Diary 16

Recalling summers in Illinois
The hum of cicadas and crickets reverberating from a field of tall grass. The sound of shirring branches getting a mouthful of wind, the air damp with heat from the day. Burrs pulled from cotton shirts and socks like the thistles of a hairbrush my grandma tried to drag across my scalp after using mousse. Purling creeks and lake water lapping onshore. Summer storms, booming thunder and a soft blanket of rain. In June, July and August, the days are melodic. On a walk, I look at a meadow of tall grass and listen to the wind that combs through their limbs, then think of the phrase “prairie harp.” The summer playing it’s prairie harp.

Oregon

Day 1: Flew in late. Went to Albertsons for bread, mozzarella, grapes, steak and beer.
Day 2: Antique shopping in Portland. Boiled bagels at lunch. New book by Hermann Hesse. Gresham food carts for dinner featuring an outrageously long falafel wrap and a Thai waterfall salad with sweet, juicy beef.
Day 3: Breakfast at a “trucker diner,” least a bunch of semis were parked in the lot.

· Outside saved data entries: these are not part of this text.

Mo₃Ge₂Si₄(001) slab [No. 139], 11.9 Å film / r²SCAN / surface energy 2.48 J/m2
Ti₇Rh(100) slab [No. 71], 4.6 Å film / PBEsol / surface energy 2.17 J/m2
Mg₃La₄Co₂(110) slab [No. 10], 9.9 Å film / HSE06 (remark: doubtful: it includes the strain energy of another functional's geometry) / surface energy 0.85 J/m2
Sr₄HgPb₂(101̄1) slab [No. 166], 9.6 Å film / PBEsol / surface energy 0.74 J/m2
Mg₂Sn₅(100) slab [No. 127], 15.6 Å film / PBEsol / surface energy 0.55 J/m2
NaAuO₂ (sodium aurate) [No. 63], (100) surface plane, 7.2 Å film / HSE06 / surface energy 0.20 J/m2
BaNb₂O₆ (barium metaniobate) [No. 12], (110) surface plane, 10.8 Å film / PBEsol / surface energy 0.56 J/m2
ZrNb₂WN₄(112̄0) slab [No. 156], 7.4 Å film / PET-OMAD-S (machine-learned potential) / surface energy 2.24 J/m2
La₄InTe₃(100) slab [No. 139], 9.6 Å film / r²SCAN+SOC (remark: doubtful: it includes the strain energy of another functional's geometry) / surface energy 0.53 J/m2
CaMgGa2 [Fm-3m], (110) surface, 9.8 Å film / r²SCAN / surface energy 0.66 J/m2
ZrMnRh2 [Fm-3m], (110) surface, 6.6 Å film / SevenNet-0 (machine-learned potential) / surface energy 1.50 J/m2
V₄N₃(100) slab [No. 139], 8.1 Å film / PBEsol / surface energy 1.53 J/m2
CaRuRhAs₂(100) slab [No. 119], 8.2 Å film / MS-B86bl (remark: doubtful: it includes the strain energy of another functional's geometry) / surface energy 1.26 J/m2
Pd8SbP2 [C2/m], (100) surface, 3.5 Å film / r²SCAN+SOC (remark: doubtful: it includes the strain energy of another functional's geometry) / surface energy 1.37 J/m2
Pd₃ZnIn₂(110) slab [No. 123], 11.2 Å film / r²SCAN+SOC (remark: doubtful: it includes the strain energy of another functional's geometry) / surface energy 0.98 J/m2
V4MoMn5 [P4/mmm], (110) surface, 6.0 Å film / r²SCAN (remark: doubtful: the cells may be in different spin or electronic states, so their differences needn't come from the stated change) / surface energy 2.24 J/m2
NaLiCuF6 [P312], (11-20) surface, 7.5 Å film / PBEsol (remark: doubtful: this method may have relaxed the cell to another structure than the given one) / surface energy 0.48 J/m2
Ag₄CuS₂(0001) slab [No. 166], 21.3 Å film / PBEsol / surface energy 0.19 J/m2
MoCr(110) slab [No. 221], 12.7 Å film / HSE12s (remark: doubtful: it includes the strain energy of another functional's geometry) / surface energy 3.62 J/m2
Cd4HgS4Te [Cm], (010) surface, 4.2 Å film / HSE06 / surface energy 0.24 J/m2
Nb5Al3 [I4/mcm], (101) surface, 6.8 Å film / PET-OMAD-S (machine-learned potential) / surface energy 2.13 J/m2
Pd₂Bi(110) slab [No. 36], 10.1 Å film / HSE03 (remark: doubtful: it includes the strain energy of another functional's geometry) / surface energy 0.68 J/m2
Cu₂Al₅(110) slab [No. 139], 9.9 Å film / PBEsol / surface energy 1.24 J/m2
Ti₄FeNi(101) slab [No. 123], 11.3 Å film / r²SCAN / surface energy 2.46 J/m2
ZnAl(100) slab [No. 129], 7.0 Å film / HISS (remark: doubtful: it includes the strain energy of another functional's geometry) / surface energy 1.01 J/m2
CaLa₂Te₃(101̄0) slab [No. 164], 3.9 Å film / HSE06 (remark: doubtful: it includes the strain energy of another functional's geometry) / surface energy 0.85 J/m2
IrPdSi₂(010) slab [No. 11], 7.0 Å film / PBEsol / surface energy 2.08 J/m2
SrCa₂Au₃(101) slab [No. 123], 10.3 Å film / PBEsol / surface energy 0.87 J/m2
Ta₆Nb(100) slab [No. 12], 15.4 Å film / r²SCAN+SOC (remark: doubtful: it includes the strain energy of another functional's geometry) / surface energy 2.76 J/m2
SrZn3 [R-3m], (11-20) surface, 4.3 Å film / r²SCAN+SOC / surface energy 0.84 J/m2
oP10-chromium tetraboride(001) slab, 8.5 Å film / PBEsol / surface energy 3.53 J/m2
Co2ZnGe [P4/mmm], (110) surface, 4.0 Å film / optB86b-vdW (remark: doubtful: it includes the strain energy of another functional's geometry) / surface energy 1.64 J/m2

Inflatables and a large rubber duck dressed in American flag printed clothing were cluttered by the entrance, and in each booth there were random quotes above the seats (-Buddha, -Abraham Lincoln, -The Book of Psalms, -unknown). Drove to the Sandy River Gorge, which was visible long before we parked the car, between thickets of pine trees and houses bordering the water. I glimpsed people floating along the river on rafts, kayaks and paddleboards. Every couple miles a Pratt truss bridge opened up our view, so that the forest wall on the opposite side of the river was visible against the shoreline, and the entire landscape lay exposed, in one grand sweep of the woodland curtain. I sunk into my seat; felt grounded by nature, yet again, and let the fresh air coming through the window clear my head.
A school of tadpoles. Walking in dry sand (a little clumsily). Horsetail reeds. A striped whipsnake? slithering into the brush. Thin layer of algae over the riverbed.
Dinner at a Spanish/Catalan restaurant in Portland. We sat on the patio, sipped cocktails made with local rye and mezcal. The loveliest summer wind blew through the city; thick with warmth from the day but clean & clear as could be. This coupled with the alcohol lulled me into a bliss while we waited for our dishes.
Salteado de pulpo y camarones: octopus, large prawns, manzanilla olives, cherry tomatoes, picada butter
Chuleta: wildflower honey-thyme brined pork loin, roasted broccolini, pea-celery leaf and carrot puree, black garlic-balsamic reduction
Paella negra: squid ink-seafood stock, cod, halibut, mussels, clams, shrimp, sofrito, picada sauce
Day 4: Slept into the morning. Left for the coast before noon and stopped to get coffee and a bite to eat on the way. Dan found a spot on maps that branded itself as a “deli & pub,” though it was neither. It looked more like a small casino in a rented out office space, with four or five gambling machines in front of a small counter and another room with a sink, coffee machine, microwave and toaster. A neon green sign on the wall seemed to glow with the four items on their menu: “3 cookies, coffee/soda, bagel and cream cheese, hot dog.” We were ID’d, then ordered black coffee and a bagel from a timid woman with shaky hands. Stopped at a jerky shop alongside the highway where I accidentally spent $62? on mushroom jerky, roasted hazelnuts, mushrooms chips, dried peaches, and a local Oregon beef jerky marinated in pinot noir.
Canon beach emerged from the trees. We were driving through what felt like the boondocks when we took a right turn, the country road opening onto the beach town.
We didn’t bring towels so we nestled ourselves into the sand, propped our backs up against a log and read, until I couldn’t resist the urge to jump into the ocean any longer. Later stripped out of wet bikini bottoms laden with sand.
Beer and house-made coleslaw for a late lunch. Stopped off of Highway 26 on the way home, drawn by a restaurant with a collection of old logging machinery spread around the yard. Monolithic equipment. Vintage dinosaurs from the late 1800s forward: steam donkeys, railroad cars, self-propelled steam cranes, and the t-rex of the collection, a massive sawmill bandsaw. Dan nearly shit his pants. Naturally, he knew more about the equipment than I did, and helped put them into context for me as we walked. Gravel crunched under our feet. In the restaurant’s backyard, a trail ran into the woods; a creek to our left and a forest drenched in moss and lychen to our right. The air seemed to be charged with our walk through the museum, history imbuing us with a sense of connectivity, of an ongoing story. I trailed behind Dan and looked at the back of his head and the surrounding nature and tried to find a foothold. Something to cling onto to make the moment last a little bit longer. Awestruck by the machines and their history, overwhelmed with woodland beauty, and brimming with love for my partner, I wished I could live in that moment forever.
Day 5: Visited Dan’s classroom for the first time. Gresham food carts for lunch- drunken noodles and mango lassi. Flew home.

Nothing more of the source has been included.